The Dojo Platform
An opinionated sim-to-real engine for high-throughput reinforcement learning, centered around the Vectorized Cluster Buffer (VCB).

The Vectorized Cluster Buffer (VCB)
In high-throughput RL, important experiences are often overwritten almost immediately. The VCB is not just a replay buffer; it is a "Life Experience Buffer" that fundamentally changes training dynamics.
By organizing transitions into semantic clusters, Dojo ensures that rare but critical events—near-failure states, complex recoveries, and edge cases—are preserved for orders of magnitude longer than standard uniform buffers.
Empirical Impact (Cluster=128)
*VCB increases long-tail retention by 2 orders of magnitude, effectively solving catastrophic forgetting in high-speed training regimes.
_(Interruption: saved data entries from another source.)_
Ni 3.959 8.25 12.341
Ni 2.651 10.432 12.325
Ni 1.308 12.696 12.342
Ni 3.994 12.696 12.342
Ni 0 14.952 12.344
Ni 1.332 17.294 12.323
Ni 3.97 17.294 12.323
Ni 2.651 1.352 12.364
Ni 1.307 3.676 12.373
Ni 3.995 3.676 12.373
Ni 0 5.904 12.363
Zn 0 10.451 12.391
Sb 2.651 15.013 12.532
Sb 0 1.389 12.68
Sb 2.651 5.971 12.678
Cl 2.651 11.849 14.125

A (114) slab with H added as an adsorbate (1 H, 48 Ni, 12 Sb and 4 Zn atoms), relaxed in RPBE with the first 32 atoms held:
65
Lattice="5.3022 0 0 0 18.1686 0 0 0 20.9045" pbc="T T F"
Sb 0 1.352 5.726
Sb 2.651 5.988 5.73
Sb 0 10.606 5.805
Zn 2.651 15.024 5.921
Ni 2.651 1.438 6.036
Ni 1.345 3.674 6.029
Ni 3.957 3.674 6.029
Ni 0 6.006 6.037
Ni 1.313 17.225 6.04
Ni 3.99 17.225 6.04
Ni 1.302 8.262 6.073
Ni 4.001 8.262 6.073
Ni 2.651 10.581 6.054
Ni 0 15.041 6.142
Ni 1.35 12.85 6.166
Ni 3.952 12.85 6.166
Ni 1.313 2.145 8.098
Ni 3.989 2.145 8.098
Sb 0 4.443 8.125
Ni 2.651 4.458 8.111
Ni 1.349 6.714 8.122
Ni 3.953 6.714 8.122
Ni 0 9.019 8.126
Ni 1.287 11.299 8.146
Ni 4.015 11.299 8.146
Ni 1.34 15.704 8.101
Ni 3.962 15.704 8.101
Sb 2.651 17.991 8.109
Ni 0 18.078 8.11
Sb 2.651 9.066 8.174
Zn 0 13.51 8.21
Ni 2.651 13.527 8.154
Zn 2.651 11.992 10.202
Sb 0 16.444 10.221
Ni 1.303 0.624 10.282
Ni 3.999 0.624 10.282
Ni 0 2.878 10.29
Sb 2.651 2.894 10.275
Ni 1.339 5.192 10.305
Ni 3.963 5.192 10.305
Ni 2.651 7.424 10.292
Sb 0 7.508 10.287
Ni 1.311 9.796 10.301
Ni 3.992 9.796 10.301
Ni 0 11.988 10.275
Ni 1.361 14.203 10.262
Ni 3.941 14.203 10.262
Ni 2.651 16.492 10.274
Ni 1.341 8.271 12.349
Ni 3.961 8.271 12.349
Ni 2.651 10.455 12.298
Ni 1.327 12.669 12.301
Ni 3.975 12.669 12.301
Ni 0 14.923 12.332
Ni 1.343 17.255 12.328
Ni 3.959 17.255 12.328
Ni 2.651 1.333 12.365
Ni 1.306 3.664 12.372
Ni 3.996 3.664 12.372
Ni 0 5.898 12.366
Zn 0 10.481 12.475
Sb 2.651 14.944 12.576
Sb 0 1.359 12.672
Sb 2.651 5.978 12.675
H 2.651 11.915 13.136

A (114) slab with H added as an adsorbate (1 H, 48 Ni, 12 Sb and 4 Zn atoms), relaxed in RPBE with the first 32 atoms held:
65
Lattice="5.3022 0 0 0 18.1686 0 0 0 20.9045" pbc="T T F"
Sb 0 1.352 5.726
Sb 2.651 5.988 5.73
Sb 0 10.606 5.805
Zn 2.651 15.024 5.921
Ni 2.651 1.438 6.036
Ni 1.345 3.674 6.029
Ni 3.957 3.674 6.029
Ni 0 6.006 6.037
Ni 1.313 17.225 6.04
Ni 3.99 17.225 6.04
Ni 1.302 8.262 6.073
Ni 4.001 8.262 6.073
Ni 2.651 10.581 6.054
Ni 0 15.041 6.142
Ni 1.35 12.85 6.166
Ni 3.952 12.85 6.166
Ni 1.313 2.145 8.098
Ni 3.989 2.145 8.098
Sb 0 4.443 8.125
Ni 2.651 4.458 8.111
Ni 1.349 6.714 8.122
Ni 3.953 6.714 8.122
Ni 0 9.019 8.126
Ni 1.287 11.299 8.146
Ni 4.015 11.299 8.146
Ni 1.34 15.704 8.101
Ni 3.962 15.704 8.101
Sb 2.651 17.991 8.109
Ni 0 18.078 8.11
Sb 2.651 9.066 8.174
Zn 0 13.51 8.21
Ni 2.651 13.527 8.154
Ni 0 11.969 10.247
Zn 2.651 11.989 10.193
Sb 0 16.436 10.229
Ni 1.301 0.622 10.282
Ni 4.001 0.622 10.282
Ni 0 2.881 10.288
Sb 2.651 2.892 10.273
Ni 1.325 5.198 10.314
Ni 3.977 5.198 10.314
Ni 2.651 7.435 10.313
Sb 0 7.516 10.278
Ni 1.314 9.789 10.311
Ni 3.988 9.789 10.311
Ni 1.364 14.203 10.26
Ni 3.938 14.203 10.26
Ni 2.651 16.485 10.278
Ni 1.301 12.643 12.236
Ni 4.001 12.643 12.236
Ni 2.651 10.441 12.262
Ni 0 14.918 12.349
Ni 1.352 17.236 12.33
Ni 3.95 17.236 12.33
Ni 2.651 1.334 12.366
Ni 1.294 3.65 12.371
Ni 4.008 3.65 12.371
Ni 0 5.952 12.44
Ni 1.323 8.247 12.412
Ni 3.979 8.247 12.412
Zn 0 10.474 12.484
Sb 2.651 5.928 12.611
Sb 2.651 14.886 12.598
Sb 0 1.328 12.669
H 0 7.531 13.252

A (114) slab with CO2H added as an adsorbate (1 C, 1 H, 48 Ni, 2 O, 12 Sb and 4 Zn atoms), relaxed in RPBE with the first 32 atoms held:
68
Lattice="5.3022 0 0 0 18.1686 0 0 0 20.9045" pbc="T T F"
Sb 0 1.352 5.726
Sb 2.651 5.988 5.73
Sb 0 10.606 5.805
Zn 2.651 15.024 5.921
Ni 2.651 1.438 6.036
Ni 1.345 3.674 6.029
Ni 3.957 3.674 6.029
Ni 0 6.006 6.037
Ni 1.313 17.225 6.04
Ni 3.99 17.225 6.04
Ni 1.302 8.262 6.073
Ni 4.001 8.262 6.073
Ni 2.651 10.581 6.054
Ni 0 15.041 6.142
Ni 1.35 12.85 6.166
Ni 3.952 12.85 6.166
Ni 1.313 2.145 8.098
Ni 3.989 2.145 8.098
Sb 0 4.443 8.125
Ni 2.651 4.458 8.111
Ni 1.349 6.714 8.122
Ni 3.953 6.714 8.122
Ni 0 9.019 8.126
Ni 1.287 11.299 8.146
Ni 4.015 11.299 8.146
Ni 1.34 15.704 8.101
Ni 3.962 15.704 8.101
Sb 2.651 17.991 8.109
Ni 0 18.078 8.11
Sb 2.651 9.066 8.174
Zn 0 13.51 8.21
Ni 2.651 13.527 8.154
Ni 0.001 11.975 10.234
Zn 2.649 11.993 10.187
Sb 0 16.441 10.226
Ni 1.299 0.618 10.282
Ni 4.001 0.616 10.281
Sb 2.652 2.88 10.266
Ni 5.301 2.873 10.28
Ni 1.343 5.186 10.281
Ni 3.967 5.187 10.288
Sb 5.29 7.525 10.331
Ni 1.311 9.773 10.302
Ni 3.978 9.773 10.325
Ni 1.363 14.213 10.254
Ni 3.936 14.214 10.253
Ni 2.65 16.488 10.278
Ni 2.641 7.449 10.405
Ni 1.299 12.687 12.231
Ni 3.996 12.678 12.225
Ni 0.006 5.831 12.33
Ni 2.629 10.493 12.254
Ni 5.298 14.935 12.35
Ni 1.35 17.233 12.333
Ni 3.95 17.233 12.332
Ni 2.65 1.316 12.365
Ni 1.302 3.604 12.363
Ni 4.004 3.61 12.364
Zn 5.301 10.551 12.404
Ni 1.313 8.299 12.544
Ni 3.921 8.27 12.518
Sb 2.641 5.877 12.601
Sb 2.65 14.908 12.605
Sb 5.3 1.309 12.68
C 0.548 8.35 14.27
O 4.598 8.332 14.451
H 2.231 8.425 15.149
O 1.287 8.385 15.402

A (114) slab with CO2H added as an adsorbate (1 C, 1 H, 48 Ni, 2 O, 12 Sb and 4 Zn atoms), relaxed in RPBE with the first 32 atoms held:
68
Lattice="5.3022 0 0 0 18.1686 0 0 0 20.9045" pbc="T T F"
Sb 0 1.352 5.726
Sb 2.651 5.988 5.73
Sb 0 10.606 5.805
Zn 2.651 15.024 5.921
Ni 2.651 1.438 6.036
Ni 1.345 3.674 6.029
Ni 3.957 3.674 6.029
Ni 0 6.006 6.037
Ni 1.313 17.225 6.04
Ni 3.99 17.225 6.04
Ni 1.302 8.262 6.073
Ni 4.001 8.262 6.073
Ni 2.651 10.581 6.054
Ni 0 15.041 6.142
Ni 1.35 12.85 6.166
Ni 3.952 12.85 6.166
Ni 1.313 2.145 8.098
Ni 3.989 2.145 8.098
Sb 0 4.443 8.125
Ni 2.651 4.458 8.111
Ni 1.349 6.714 8.122
Ni 3.953 6.714 8.122
Ni 0 9.019 8.126
Ni 1.287 11.299 8.146
Ni 4.015 11.299 8.146
Ni 1.34 15.704 8.101
Ni 3.962 15.704 8.101
Sb 2.651 17.991 8.109
Ni 0 18.078 8.11
Sb 2.651 9.066 8.174
Zn 0 13.51 8.21
Ni 2.651 13.527 8.154
Zn 2.645 11.997 10.238
Sb 0.001 16.436 10.222
Ni 1.301 0.63 10.276
Ni 4 0.632 10.272
Ni 0.001 2.881 10.292
Sb 2.652 2.898 10.273
Ni 1.339 5.192 10.302
Ni 3.966 5.192 10.303
Ni 2.652 7.417 10.286
Sb 0.002 7.507 10.278
Ni 1.313 9.801 10.29
Ni 3.978 9.797 10.282
Ni 5.298 11.999 10.288
Ni 1.355 14.174 10.298
Ni 3.943 14.18 10.28
Ni 2.651 16.5 10.263
Ni 3.966 8.247 12.346
Ni 1.345 8.26 12.343
Ni 2.666 10.43 12.27
Ni 1.334 17.295 12.325
Ni 3.97 17.297 12.319
Ni 2.654 1.353 12.363
Ni 1.309 3.677 12.372
Ni 3.995 3.677 12.372
Ni 0.003 5.907 12.365
Zn 5.287 10.432 12.391
Ni 1.26 12.649 12.376
Ni 3.955 12.658 12.41
Ni 5.3 14.954 12.352
Sb 2.659 15.015 12.518
Sb 0.003 1.391 12.676
Sb 2.652 5.976 12.678
C 3.216 12.236 14.105
O 1.957 12.246 14.28
H 4.888 12.085 14.993
O 3.94 12.037 15.232

A (114) slab with CO2H added as an adsorbate (1 C, 1 H, 48 Ni, 2 O, 12 Sb and 4 Zn atoms), relaxed in RPBE with the first 32 atoms held:
68
Lattice="5.3022 0 0 0 18.1686 0 0 0 20.9045" pbc="T T F"
Sb 0 1.352 5.726
Sb 2.651 5.988 5.73
Sb 0 10.606 5.805
Zn 2.651 15.024 5.921
Ni 2.651 1.438 6.036
Ni 1.345 3.674 6.029
Ni 3.957 3.674 6.029
Ni 0 6.006 6.037
Ni 1.313 17.225 6.04
Ni 3.99 17.225 6.04
Ni 1.302 8.262 6.073
Ni 4.001 8.262 6.073
Ni 2.651 10.581 6.054
Ni 0 15.041 6.142
Ni 1.35 12.85 6.166
Ni 3.952 12.85 6.166
Ni 1.313 2.145 8.098
Ni 3.989 2.145 8.098
Sb 0 4.443 8.125
Ni 2.651 4.458 8.111
Ni 1.349 6.714 8.122
Ni 3.953 6.714 8.122
Ni 0 9.019 8.126
Ni 1.287 11.299 8.146
Ni 4.015 11.299 8.146
Ni 1.34 15.704 8.101
Ni 3.962 15.704 8.101
Sb 2.651 17.991 8.109
Ni 0 18.078 8.11
Sb 2.651 9.066 8.174
Zn 0 13.51 8.21
Ni 2.651 13.527 8.154
Ni 0 11.98 10.233
Zn 2.651 12 10.183
Sb 0 16.443 10.225
Ni 1.299 0.617 10.281
Ni 4.003 0.617 10.281
Ni 0 2.873 10.277
Sb 2.651 2.879 10.263
Ni 1.338 5.186 10.28
Ni 3.964 5.186 10.28
Ni 1.318 9.778 10.306
Ni 3.984 9.778 10.306
Ni 1.365 14.219 10.252
Ni 3.937 14.219 10.252
Ni 2.651 16.491 10.278
Sb 0 7.531 10.359
Ni 2.651 7.457 10.404
Ni 2.651 10.52 12.235
Ni 1.298 12.69 12.227
Ni 4.004 12.69 12.227
Ni 0 5.802 12.328
Ni 1.351 17.231 12.334
Ni 3.951 17.231 12.334
Ni 2.651 1.31 12.364
Ni 1.304 3.593 12.363
Ni 3.998 3.592 12.363
Zn 0 10.546 12.393
Ni 0 14.939 12.351
Ni 1.353 8.31 12.508
Ni 3.949 8.31 12.508
Sb 2.651 5.872 12.578
Sb 2.651 14.909 12.607
Sb 0 1.303 12.681
O 1.14 8.325 14.471
O 4.162 8.328 14.472
C 0 8.336 15.029
H 0 8.365 16.137

A (114) slab with CO2H added as an adsorbate (1 C, 1 H, 48 Ni, 2 O, 12 Sb and 4 Zn atoms), relaxed in RPBE with the first 32 atoms held:
68
Lattice="5.3022 0 0 0 18.1686 0 0 0 20.9045" pbc="T T F"
Sb 0 1.352 5.726
Sb 2.651 5.988 5.73
Sb 0 10.606 5.805
Zn 2.651 15.024 5.921
Ni 2.651 1.438 6.036
Ni 1.345 3.674 6.029
Ni 3.957 3.674 6.029
Ni 0 6.006 6.037
Ni 1.313 17.225 6.04
Ni 3.99 17.225 6.04
Ni 1.302 8.262 6.073
Ni 4.001 8.262 6.073
Ni 2.651 10.581 6.054
Ni 0 15.041 6.142
Ni 1.35 12.85 6.166
Ni 3.952 12.85 6.166
Ni 1.313 2.145 8.098
Ni 3.989 2.145 8.098
Sb 0 4.443 8.125
Ni 2.651 4.458 8.111
Ni 1.349 6.714 8.122
Ni 3.953 6.714 8.122
Ni 0 9.019 8.126
Ni 1.287 11.299 8.146
Ni 4.015 11.299 8.146
Ni 1.34 15.704 8.101
Ni 3.962 15.704 8.101
Sb 2.651 17.991 8.109
Ni 0 18.078 8.11
Sb 2.651 9.066 8.174
Zn 0 13.51 8.21
Ni 2.651 13.527 8.154
Ni 1.358 14.21 10.241
Sb 5.295 16.449 10.215
Ni 1.302 0.631 10.275
Ni 3.999 0.633 10.277
Ni 0 2.882 10.292
Sb 2.651 2.899 10.274
Ni 1.337 5.193 10.301
Ni 3.964 5.194 10.301
Ni 2.65 7.419 10.279
Sb 0 7.517 10.276
Ni 1.338 9.814 10.306
Ni 3.966 9.799 10.309
Zn 2.677 11.986 10.259
Ni 5.289 11.99 10.264
Ni 3.939 14.178 10.297
Ni 2.649 16.5 10.273
Ni 1.293 12.727 12.218
Ni 1.333 8.244 12.333
Ni 3.968 8.244 12.336
Ni 0.012 14.989 12.334
Ni 1.339 17.289 12.324
Ni 3.959 17.283 12.325
Ni 2.651 1.352 12.365
Ni 1.307 3.672 12.372
Ni 3.995 3.673 12.372
Ni 0 5.896 12.359
Ni 2.624 10.446 12.398
Zn 0.006 10.462 12.375
Ni 4.04 12.709 12.412
Sb 2.647 14.978 12.544
Sb 5.301 1.379 12.675
Sb 2.651 5.972 12.673
O 2.626 10.642 14.382
O 3.989 12.473 14.411
C 3.303 11.552 14.955
H 3.299 11.535 16.063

Hardware-Aligned Architecture
Dojo decouples simulation from learning to maximize bare-metal throughput. Every layer is optimized for zero-latency execution and GPU saturation.

Decoupled Simulation
N-World asynchronous runners scale across all CPU cores. Lock-free queues ensure the simulator never waits for the GPU learner.
Zero-Copy Bridge
Uses Pinned Memory and Direct Memory Access (DMA) to bypass OS pageable RAM, allowing the GPU to pull data at maximum PCIe bandwidth.
The Butler Thread
A dedicated Lifecycle Manager that handles double-buffered transfers. The Learner is always sampling from local VRAM, spending 100% of its cycles on matrix multiplication.

Scripted Evaluation
Reward alone is a poor predictor of real-world stability. Dojo implements a scripted pipeline that evaluates policies under deterministic conditions.
- 1
Standardized Benchmarks: Hold, forward motion, and disturbance recovery tests.
- 2
Survival over Reward: Identify policies that maximize survival and stability, even if they have lower aggregate reward.
- 3
Sim-to-Real Selection: Automated checkpoint picking based on real-world survival criteria.
Dojo is currently an internal platform used to train and deploy policies for our custom robotic hardware. We are actively expanding its capabilities for multi-tenant cloud workloads and complex sim-to-real refinement loops.